Making history accessible

With Guest Blogger Hannah Lewis | Intro by Kathy Johnson

“Why won’t these dates stick in my head. What’s wrong with me? I won’t remember these events even two weeks from now so what is the point?

I remember thinking these exact words in high school while trying to memorize a list of American history dates and events for a test.

• 1863 Abraham Lincoln issues the Emancipation Proclamation
• 1865 The 13th Amendment outlaws slavery
• 1867 The U.S. buys Alaska from Russia

Fast forward 40 years. Memorizing dates and events is not very compatible with our new knowledge of how the brain actually works. Our brains are exquisitely hard-wired for stories and interesting narratives with context. Our brains work on gathering and connecting ideas and we naturally look for patterns. We remember things that can stick to something we already know.  The design of the spring ninth grade history research project is brain-friendly because it required students to connect and see patterns between events and concepts over time–the very essence of history.  I’ll let Hannah Lewis explain it in her own words:

Doing this project was incredibly interesting to me however it was somewhat difficult. My topic was the foundations of democracy.  Because it is a concept that I had to trace overtime and not an actual event or historical activity it turned out to be a little more difficult. However, this topic was something I’ve always been very interested in. I really enjoy learning about democracy, and especially how it has affected the world. I learned that democracy is one of the most coveted forms of government because it gives everyone freedom of speech and the freedom to vote for people who represent their interests.

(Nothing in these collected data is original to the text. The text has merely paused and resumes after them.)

hybrid DFT (HSE06) run on (011)-oriented NiY2BaO5 surface (No. 71), outermost layer a half-occupied layer of Ba, subsurface O, from the bulk band edges finished: ionisation energy = 3.58 eV
hybrid DFT (HSE06) run on (011)-oriented C14H28Cu2O20 surface (No. 2), outermost layer H (out of H3O2), subsurface a half-occupied layer of O, 2 H (out of H4O), H, H2O (out of H4O), a half-occupied layer of O, CuO, O, H, H2O2 (out of H3O2) and H, from the bulk band edges finished: ionisation energy = 6.40 eV
r2SCAN+U run on (011)-oriented V2O3 surface (No. 45), outermost layer O, subsurface VO, O and 2 V, from the bulk band edges finished: ionisation energy = 4.27 eV
DFT (r2SCAN) run on Ba2CaPd3O6 (Fmmm), (111) surface, ending in O over CaPdO, from the bulk band edges finished: ionisation energy = 4.58 eV
r2SCAN+rVV10 run on In3AlSb4 (P-43m), (210) surface, ending in half a plane of In over Sb, from the bulk band edges finished: ionisation energy = 4.68 eV
hybrid DFT (HSE06) run on (110)-oriented GaZn2AgO4 surface (No. 121), outermost layer O, subsurface 2 Zn, from the bulk band edges finished: ionisation energy = 6.89 eV
DFT (r2SCAN) run on (001)-oriented AuCuSe4 surface (No. 11), outermost layer Se, subsurface Cu, from the bulk band edges finished: ionisation energy = 4.98 eV
r2SCAN+rVV10 run on (010)-oriented Cd4Te3Se surface (No. 25), outermost layer CdSe, subsurface CdTe, from the bulk band edges finished: ionisation energy = 5.54 eV
hybrid DFT (HSE06) run on (010)-oriented BeSiAsP surface (No. 9), outermost layer BeP, subsurface SiAs, from the bulk band edges finished: ionisation energy = 5.79 eV
r2SCAN+U run on (100)-oriented CrAlSbO6 surface (No. 102), outermost layer 3 O, subsurface AlCrSb, from the bulk band edges finished: ionisation energy = 8.02 eV
r2SCAN+rVV10 run on BaCaGeS4 (P21/m), (10-1) surface, ending in Ca over 3 S, from the bulk band edges finished: ionisation energy = 4.82 eV
DFT (r2SCAN) run on Sr2RhSbO6 (P21/c), (10-1) surface, ending in 2 O over O, from the bulk band edges finished: ionisation energy = 4.95 eV
DFT (r2SCAN) run on (0001)-oriented rhombohedral HoOF surface, outermost layer F, subsurface Ho, from the bulk band edges (remark: 4f levels left out) finished: ionisation energy = 6.86 eV
hybrid DFT (HSE06) run on (100)-oriented Ca2SrBa3Te6 surface (No. 12), outermost layer Te, subsurface BaCaTe, from the bulk band edges finished: ionisation energy = 4.91 eV
hybrid DFT (HSE06) run on (010)-oriented Ag2SO3 surface (No. 14), outermost layer Ag, subsurface Ag and O, from the bulk band edges finished: ionisation energy = 5.75 eV
r2SCAN+rVV10 run on C3H4KN7O (P21), (100) surface, ending in 2 H over CN (out of CH2N), half a plane of N4O2, C, 2 H (out of CH2N) and C, from the bulk band edges finished: ionisation energy = 6.16 eV
r2SCAN+U run on (01-12)-oriented HfCoF6 surface (No. 166), outermost layer a half-occupied layer of F, subsurface CoHfF4, from the bulk band edges finished: ionisation energy = 8.13 eV
DFT (r2SCAN) run on (010)-oriented UPt3Rb2S6 surface (No. 69), outermost layer a half-occupied layer of Rb, subsurface Rb, from the bulk band edges finished: ionisation energy = 2.83 eV
hybrid DFT (HSE06) run on (10-10)-oriented RbMgCO3F surface (No. 189), outermost layer O, subsurface Rb, from the bulk band edges finished: ionisation energy = 7.43 eV
DFT (r2SCAN) run on (10-10)-oriented Sn2HfBa3O9 surface (No. 164), outermost layer a half-occupied layer of O, subsurface BaSnO, 2 O and BaHfO, from the bulk band edges finished: ionisation energy = 6.40 eV
DFT (r2SCAN) run on (011)-oriented RuYCaSrO6 surface (No. 7), outermost layer a half-occupied layer of Y, subsurface CaO, from the bulk band edges finished: ionisation energy = 3.35 eV
DFT (r2SCAN) run on (110)-oriented ZnHg2S3 surface (No. 36), outermost layer HgZnS, subsurface S, from the bulk band edges finished: ionisation energy = 5.85 eV
hybrid DFT (HSE06) run on CaAg2F6 (P-1), (011) surface, ending in F over 2 F, from the bulk band edges finished: ionisation energy = 8.97 eV
r2SCAN+U run on (010)-oriented Sr2CoP2O8 surface (No. 14), outermost layer Sr, subsurface O, from the bulk band edges finished: ionisation energy = 5.38 eV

The research process started out slow but once I got further along I found the process incredibly helpful. We started out by having to collect at least 10 note cards with notes pertaining to our topic. When it came time write our outlines, and then ultimately our papers, it went smoothly and quickly. I had all of the information I needed, perfectly organized and prepared for the final project.

By breaking the project up into small pieces, I was prepared with all of the information I needed for my paper. During the whole process, our history teacher continued to have us question our topics so we could better understand what we were researching. T his helped us develop our ideas to the fullest. This I feel is one of the best ways to teach history. We had good conversations and we continually questioned what we were learning.  This helped us to understand what we were learning and made us think about how it could apply to our daily lives.

I think the best way to maybe to improve this research project would be to give a better calendar of future due dates and events so we would could possibly get ahead or understand better what will be happening in the future of the research paper. Otherwise I really enjoyed this project, I got to learn and investigate a political concept that I’m very interested in: democracy.